When a deep freeze last February enveloped West Texas and caused widespread flooding and broken pipes in schools and homes, the Socorro Independent School District had to shut down for three days. To make up lost time, Superintendent Xavier De La Torre opted to run school during spring break, rather than on scattered federal holidays, to give students concentrated instructional time leading up to state exams.

A strategic solution, for sure, but one he now counts as a significant gaffe.

It represents a rare public misstep for the passionate and personable school leader. Openness and transparency have been hallmarks of De La Torre’s operating style in this growing urban system of 44,000 students in eastern El Paso. The 43 schools have a 90 percent Latino population.

De La Torre, a second-generation Latino whose parents migrated from Mexico in 1962, came to Socorro in 2009 from a series of administrative posts in California. He was greeted by low staff morale and little community support (five superintendents had served in quick succession).

The new superintendent moved quickly to begin a turnaround by opening communication channels with the staff, community and board and by instituting new ways to hire the best employees and establish equity in staff-student ratios.
One of De La Torre’s greatest accomplishments, given the economic climate, was the passage of a state record $297 million bond in May. The money will alleviate overcrowded conditions by constructing new schools and modernizing others to deal with the influx of an additional 1,500 students annually.

In his short time in El Paso, the superintendent has become active in the community, serving on several boards. The chamber of commerce president, Richard Dayoub, says he has come to recognize De La Torre’s penchant for “thoughtful, intelligent, honest and direct opinions.”

This was exhibited in the months leading up to the vote, Dayoub says. “The superintendent told the voters that if they want a quality education and a quality environment, such as the richer districts have with lots of labs and technology, and if they want their children to be competitive, they must vote for the bond issue.”

In his first year, De La Torre cut $2 million out of the district’s payroll, using attrition and reassignment of personnel. “There was gross overstaffing” at the central office, he says.

Glenda Hawthorne, president of the Socorro Education Association, says the bond success could be attributed to the public confidence he built in short order. “He has a way of dealing with sticky situations,” she explains. “If he has to say no, he does it by explaining the reason. He doesn’t destroy anyone’s self-confidence and belittle them.”

De La Torre prefers to surround himself “with people of differing opinions. I want resistance, dialogue and conflict. From that we have a better chance of emerging with something innovative and brilliant.”

Socorro has made great strides. In both 2009 and 2010, the district was named a finalist for the Broad Prize for Urban Education, garnering $500,000 in scholarship money. Last year, 37 of 39 schools were named recognized or exemplary schools by the state of Texas.

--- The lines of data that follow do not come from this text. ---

## BaSrW2O8 (space group I-4m2)
r²SCAN results
highest phonon frequency at q = 0 for the cell used in the calculation: 971.5 cm^-1

## Sn₆S₃TeSe₂ (space group Cm, no. 8)
r²SCAN results
highest phonon frequency at q = 0 for the cell used in the calculation: 192.2 cm^-1

## TiGeO₄ (space group I4₁/a, no. 88)
r²SCAN+D3(BJ)-ATM results
highest phonon frequency at q = 0 for the cell used in the calculation: 817.1 cm^-1

## In₂BrCl (space group Pm, no. 6)
r²SCAN results
highest phonon frequency at q = 0 for the cell used in the calculation: 130.5 cm^-1
ΔE_mix vs. Cmcm InCl and Cmcm InBr: 6.892 meV atom⁻¹

## VRhIn (space group P4/nmm, no. 129)
r²SCAN results
highest phonon frequency at q = 0 for the cell used in the calculation: 306.5 cm^-1

## CdZnTe₂ (space group Pmc2₁, no. 26)
PBEsol results
highest phonon frequency at q = 0 for the cell used in the calculation: 179.4 cm^-1

## KInSi2O6 (space group C2/c)
r²SCAN results
highest phonon frequency at q = 0 for the cell used in the calculation: 1028 cm^-1

## In₂GaAlN₂P₂ (space group Amm2, no. 38)
PBEsol results
highest phonon frequency at q = 0 for the cell used in the calculation: 520.8 cm^-1
ΔE_mix vs. Amm2 Ga₃AlN₂P₂ and Amm2 In₃AlN₂P₂: -3.333 meV atom⁻¹

## Na₂H₄O₂BrI (space group Pmm2, no. 25)
r²SCAN+D3(BJ)-ATM results
highest phonon frequency at q = 0 for the cell used in the calculation: 3605 cm^-1

## K₂TlInCl₈ (space group I4̄, no. 82)
r²SCAN results
highest phonon frequency at q = 0 for the cell used in the calculation: 314.4 cm^-1
ΔE_mix vs. I41/a KTlCl₄ and I41/a KInCl₄: 0.285 meV atom⁻¹

## BiInO₃ (space group Pmc2₁, no. 26)
PBEsol results
highest phonon frequency at q = 0 for the cell used in the calculation: 612.3 cm^-1

## K₂SnHfTe₂Se₂ (space group P2/m, no. 10)
r²SCAN results
highest phonon frequency at q = 0 for the cell used in the calculation: 170.4 cm^-1
ΔE_mix vs. P2/m K₂SnHfSe₄ and P2/m K₂SnHfTe₄: 30.41 meV atom⁻¹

The superintendent, a former coach, still enjoys throwing a football around with kids and tries to maximize time in the classrooms, saying, “That’s where the magic happens.”

Marian Kisch is a freelance writer in Chevy Chase, Md. E-mail:


Currently: superintendent, Socorro Independent School District, El Paso, Texas

Previously: associate superintendent for human resources, Elk Grove, Calif.

Age: 48

Greatest influence on career: Steven Ladd, superintendent in Elk Grove, Calif. He’s a team builder and a remarkable human being who lives and leads with fidelity.

Best professional day: Learning that 37 of 39 eligible schools received a rating of recognized or exemplary from the Texas Education Agency in my first year as superintendent.

Books at bedside: The Four-Hour Body by Timothy Ferriss and In the Garden of Beasts by Erik Larson

Biggest Blooper: Deciding to make up three school days missed in February as a result of inclement weather during the students’ spring break without a lot of input from the parents. I was taken to the woodshed by more than one parent that week.

Why I'm an AASA member: My interest in continuing to grow professionally and networking with others who are “living the dream.”